There have been architectures in the real world where different kinds of pointers have different sizes. One formerly very mainstream example was MS-DOS, where the Compact and Medium memory models could make code pointers larger than data pointers or vice versa. In segmented memory, it was also possible to have object pointers that were different sizes (such as near and far pointers). Finally, some old mainframes had complex pointers that could be different sizes for different types of objects, and fat pointers are even making a comeback on ARM64.

25
Aconcagua On

Member function pointers can differ:

void* ptr;

size_t (std::string::*mptr)();

std::cout << sizeof(ptr) << '\n';
std::cout << sizeof(mptr) << std::endl;

This printed

8
16

on my system. Background is that member function pointers need to hold additional information e.g. about virtuality etc.

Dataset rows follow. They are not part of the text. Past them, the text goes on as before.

compound  space group  case  method  remark  defect formation enthalpy ΔHf [eV]
zinc-blende GaSb  F-43m  neutral Ga vacancy, 32-atom cell, Ga-rich  SevenNet-0+D3(BJ) (machine-learned potential)  -  1.1
monoclinic ordered Ge1.5Si1.5N4  C2  neutral Ge vacancy (V_Ge) (site 2 of 2), 28-atom cell, from the pure elements  WC  doubtful: it includes the strain energy of another functional's geometry  8.0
Computed values

Calculations on monoclinic AsBi<sub>3</sub>Te<sub>3</sub>(010) surface in No. 11 (8.6 Å film) with BLYP (remark: doubtful: it includes the strain energy of another functional's geometry) yield a surface energy γ of 0.01 J/m^2.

DFT results

r²SCAN+rVV10 predicts that the reaction O-H* + WF6 → O-WF5* + HF (first ligand exchange) on α-cristobalite SiO2(101) with 4.9 single Si-OH groups per nm² (lateral cell area of 1.63 nm²) (remark: this method missed its lab check on barriers) has a surface reaction barrier from the adsorbed reactant, E_act of 0.71 eV, a TS energy vs. separated reactants of 0.35 eV, a backward barrier from the adsorbed products of 0.74 eV and an E_a,overall incl. desorption (largest energy increase from any state to a later one) of 0.71 eV.
ωB97M-V//r²SCAN+rVV10 with a CCSD(T) cluster correction predicts that the etch step (*Si)2(*SiH)Si(OH) + HCl(g) → (*Si)(*SiH)SiCl(OH) + *SiH (HCl breaking the Si-Si back bond) on Si(100)-(2×1), with one OH and one H on each dimer, and every OH on the same side of the row (1.18 nm² cell) (remark: r2SCAN+rVV10 missed its lab check on barriers; a lower path may exist) has a forward activation barrier starting from the adsorbed reactant of 2.44 eV, an E_TS relative to the separated reactants of 2.00 eV and a transition-state energy relative to the final state, E_TS − E_FS of 2.44 eV.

DFT results

YBiIn2O6 in No. 146 was studied in r2SCAN+rVV10, where its calculated least direct gap equals 3.32 eV. CoZn2In in No. 63 was studied in DFT-r2SCAN, where its largest atomic moment equals 1.26 μB, its magnetisation equals 0.00 T, its size of the spin polarisation at Fermi level equals 0.00 % and its lead of parallel spins over the best other order equals -12 meV per magnetic atom. Within r2SCAN+rVV10, InSnSiN3 in No. 173 is found to have a net moment of 0.00 μB per atom. BaYCuO3 in No. 12 was studied in DFT-r2SCAN, where its net moment equals 0.00 μB per atom.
Simulation summary

When the gas-phase reaction GeH2I2 → GeH2I + I is calculated with PBE0-D3(BJ), the d(Ge-I) to the leaving ligand in the reactant is 2.505 Å, the total Wiberg-Mayer bond order to the dissociating ligand is 0.98, the compliance-based force constant of the bond that breaks is 172 N/m, the atoms-in-molecules (AIM) charge on the leaving ligand in the reactant is -0.34 e and the De (frozen fragment geometries) is 297 kJ mol⁻¹.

a learned potential, quasi-harmonic to first order, on a structure that the potential relaxed and DFT didn't predicts that ZnIn$_{5}$O$_{8}$ (F-43m, No. 216) has an axial thermal expansivity (1/c)(dc/dT) at 300 K from an ML potential of 6.4 ppm/K.

r²SCAN's bands fitted to HSE06's (with spin-orbit coupling) predicts that Cd$_{2}$ZnTe$_{3}$ (Cc, No. 9) has a bandgap of the input band structure (HSE06 with SOC) of 1.47 eV.

the Bethe-Salpeter equation (on r²SCAN's bands, from G0W0's gap) predicts that Sr$_{2}$TaN$_{3}$ (C2/c, No. 15) has a calculated excitation energy of the lowest bright exciton (using the G0W0 quasiparticle gap) of 3.50 eV.

r2SCAN meta-GGA gives CdSnO3 (Pnma) an a-axis lattice thermal conductivity at 300 K (r2SCAN, phonon BTE) of 3.95 W/(m·K), a lattice thermal cond. κ$_{latt}$ ∥ b (T = 300 K, r2SCAN, Boltzmann eq.) of 4.40 W/(m·K), a c-axis κ$_{lat}$ at 300 K from first-principles Boltzmann transport (r²SCAN) of 3.83 W/(m·K), a Λ$_{50}$ at 300 K (phonon BTE, r2SCAN) of 32.4 nm, an isotope-pure κ$_{ph}$ at T = 300 K, averaged over directions (BTE, r2SCAN) of 4.10 W/(m·K) and a τ$_{4ph}$⁻¹/τ$_{tot}$⁻¹ for heat-carrying modes (r2SCAN-BTE, T = 300 K) of 24.7 %.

DFT results

rMS-RPBEl run on BaAg2HfSe4 (I222), (001) surface, 8.5 Å film finished: electron affinity χ = 3.47 eV
HSE run on Sr5SnSe6 (C2/m, no. 12), (010) slab, 13.1 Å slab finished: electron affinity χ = 1.57 eV
GGA-PBEsol run on Cd3Hg2S3Se2 (C2), (100) surface, 4.7 Å film finished: electron affinity χ = 3.87 eV
GGA-PBEsol run on KLiZnTe2 (I-4m2, no. 119), (100) slab, 13.0 Å slab finished: electron affinity χ = 2.97 eV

Calculated properties

| crystal | space group | system | method | remark | result |
|---|---|---|---|---|---|
| Na2O | Fm-3m | electrons | HSE06 with spin–orbit coupling | - | absolute Seebeck coefficient S(T = 600 K) at doping level N = 1e+18 cm⁻³ -458 uV/K; absolute Seebeck coefficient S(T = 600 K) at doping level N = 1e+19 cm⁻³ -264 uV/K; absolute Seebeck coefficient S(T = 600 K) at doping level N = 1e+20 cm⁻³ -100 uV/K |
| HfMoP | P-62m | - | r2SCAN | - | temperature coefficient of resistivity at 300 K 0.38 % per K; electrical resistivity at 77 K 5.6 uOhm cm; 300 K resistivity of a 8 nm line along the most conductive of the three axes 44 uOhm cm; current-weighted electron mean free path at 300 K 6.8 nm; Drude lifetime τD at T = 300 K 16 fs; electronic thermal conductivity from the Wiedemann–Franz law at 300 K 17 W/m-K |
| Cs2Ag2ZrTe4 | C222 | - | r2SCAN and r2SCAN+rVV10 | signs depend on the cell's orientation | r41 -0.94 pm/V; r52 -0.88 pm/V; r63 -0.48 pm/V |
| chalcopyrite cadmium germanium diarsenide | I-42d | negative charge carriers (e⁻) | r2SCAN with spin–orbit coupling | The undoped crystal's own electrons and holes change the coefficient by 10 μV/K or more up to 10¹⁸ per cm³ at 600 K and up to 10¹⁸ at 900 K, and the second set's often at heavier doping and lower temperature too. Those values hang on the gap, and on giving electrons and holes the same relaxation time. r2SCAN usually makes a gap too narrow. HSE06 gives these bands a gap of 0.52 eV | maximum PF/τ at 300 K 0.52 ×10¹⁰ W/(m K² s); maximum PF/τ at 600 K 1.6 ×10¹⁰ W/(m K² s); maximum PF/τ at 900 K 5.1 ×10¹⁰ W/(m K² s) |
| rocksalt scandium monosulphide | - | - | r2SCAN | - | superconducting Tc for a Coulomb pseudopotential of 0.10 10 K; superconducting Tc for a Coulomb pseudopotential of 0.16 6.7 K |
| β-aluminum trifluoride | - | negative charge carriers (e⁻) | HSE06 with spin–orbit coupling | - | absolute Seebeck coefficient S(T = 600 K) at doping level N = 1e+18 cm⁻³ -513 uV/K; absolute Seebeck coefficient S(T = 600 K) at doping level N = 1e+19 cm⁻³ -317 uV/K; absolute Seebeck coefficient S(T = 600 K) at doping level N = 1e+20 cm⁻³ -138 uV/K |
| Sr5Ca3Te8 | R-3m | - | r2SCAN+rVV10 | - | specific heat cv at 298 K 0.246 kJ/(kg K) |
| ZnIn2Se3S | P1 | absolute temperature 600 K | r2SCAN+rVV10 | - | a-axis phonon thermal conductivity κph 2.3 W/m-K; lattice thermal conductivity κl in the b direction 2.4 W/m-K; κL,c 2.6 W/m-K |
First-principles data

Formula, Space group, Case, Theory, Frequency of the lowest Γ-point optical mode (negative values denote imaginary frequencies) [cm⁻¹], one-third of the trace of the high-frequency dielectric tensor, n∞ (orientational average), Double refraction (ne − no)
Ba2MoO6Zn, "Fm-3m, no. 225", at 4 gigapascals, PBEsol, 112.7, 5.452, 2.335, 0.000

damiaoite (In2Pt) was studied in PBE+SOC, where its average volume per atom equals 23 Å^3/atom. When In2Pt (Fm-3m) is measured, the volume is 21.48 Å³/atom (diffraction).
δ-tungsten mononitride (using the WC cell parameters) was studied in DFT-r2SCAN, where its density of states within about 0.2 eV of the Fermi energy equals 0.493 states/eV per atom, its average band velocity magnitude at E_F equals 7.162 10⁵ m/s, its direction-averaged Drude plasma frequency equals 8.078 eV, its free-carrier plasma energy in the ab plane equals 7.768 eV, its c-axis unscreened plasma energy equals 8.665 eV and its ρ × λ (directional average) equals 5.611 10⁻¹⁶ Ω m².
Al2CuPt [P3m1, No. 156] was studied in DFT-r2SCAN, where its C33 equals 275.1 GPa, its C44 equals 45.41 GPa, its direction-averaged Drude plasma frequency equals 6.544 eV, its free-carrier plasma energy in the ab plane equals 6.196 eV, its c-axis unscreened plasma energy equals 7.189 eV and its ν_H equals 0.348.
Within DFT-PBEsol, InPd2Au [P-3m1, No. 164] (using the AuAg2In cell parameters) is found to have a basal-plane ρ_e-ph at 300 K of 12.57 uOhm cm, a phonon contribution to the c-axis resistivity at 300 K of 15.54 uOhm cm, an electron-phonon coupling parameter of 0.349 and an electron mean free path at 300 K of 10.11 nm.
Within DFT-PBEsol, TiAg2Al [P4mm] is found to have a B_0 of 121 GPa.
Within DFT (LDA), rock-salt rubidium fluoride is found to have a B_0 of 39 GPa. When it is measured, the bulk modulus is 26.2 GPa.
B2 YMg [Pm-3m, No. 221] (uniaxial [110] strain of +2.4%) was studied in DFT-r2SCAN, where its density of states within about 0.2 eV of the Fermi energy equals 1.123 states/eV per atom, its average band velocity magnitude at E_F equals 3.350 10⁵ m/s, its strain energy per atom equals 3.310 meV per atom and its applied uniaxial stress (σ > 0 for tension) equals 1.663 GPa.
MoZr3N4 [P-6m2] was studied in DFT-r2SCAN, where its average volume per atom equals 11 Å^3/atom.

DFT results

[DFT (r2SCAN)] In3Ga3P2As2Sb2 (Pmn21, no. 31), 2/2 SL (remark: doubtful: the gap is so narrow that the bands may be inverted): effective mass of electrons = 0.03 m0
[DFT-PBE] ordered ZnS0.5Te0.25Se0.25 (P-4m2, no. 115), 1/1 SL: effective mass of electrons = 0.12 m0
[DFT-PBEsol] ordered Ba0.5Sr0.5TiO3 (P4mm, no. 99), 1/1 SL: effective mass of electrons = 0.61 m0
[DFT-PBEsol] Ge2SiCAs4O2 (P1), 1 + 1 superlattice: effective mass of electrons = 0.41 m0
[rev-vdW-DF2] Zn4TeSSe2 (P3m1), 3 + 3 superlattice (remark: doubtful: the gap is so narrow that the bands may be inverted): effective mass of electrons = 0.10 m0
[DFT-PBEsol] ordered Zn0.5Hg0.5S (P3m1, no. 156): effective mass of electrons = 0.07 m0
[MS2] NaAgTe (P4/nmm): effective mass of electrons = 0.11 m0
[GLLB-SC] GaSbSe3 (Cc): effective mass of electrons = 0.59 m0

When rutile TiO2 ((001) film at -0.5% biaxial strain, space group P42/mnm) is calculated with LDA (remark: not checked against measurements), the strain energy with respect to the stress-free structure is 1.7 meV per formula unit and the mean biaxial stress (negative if compressive) is -2.0 GPa.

Historically there were systems on which existed 'near' and 'far' pointers which differed in size as well (16 vs. 32 bit) – as far as I am aware of they don't play any role nowadays any more, though.

8
MSalters On

Your reasoning in the first case is half-correct. void* must be able to hold any int* value. But the reverse is not true. Hence, it's quite possible for void* to be bigger than int*.

The statement als gets more complex if you include other pointer types, such as pointers to functions and pointers to methods.

One of the reasons considered by the C++ Standards committee are DSP chips, where the hardware word size is 16 bits, but char is implemented as a half-word. This means char* and void* need one extra bit compared to short* and int*.

26
Bathsheba On

A few rules:

  1. The sizes of plain-old-data pointers can differ, e.g. double* can be (and often is) larger than int*. (Think of architectures with off-board floating point units.)

  2. void* must be sufficiently large to hold any object pointer type.

  3. The size of any non-plain-old-data pointer is the same as any other. In other words sizeof(myclass*) == sizeof(yourclass*).

  4. sizeof(const T*) is the same as sizeof(T*) for any T; plain-old-data or otherwise

  5. Member function pointers are not pointers. Pointers to non-member functions, including static member functions, are pointers.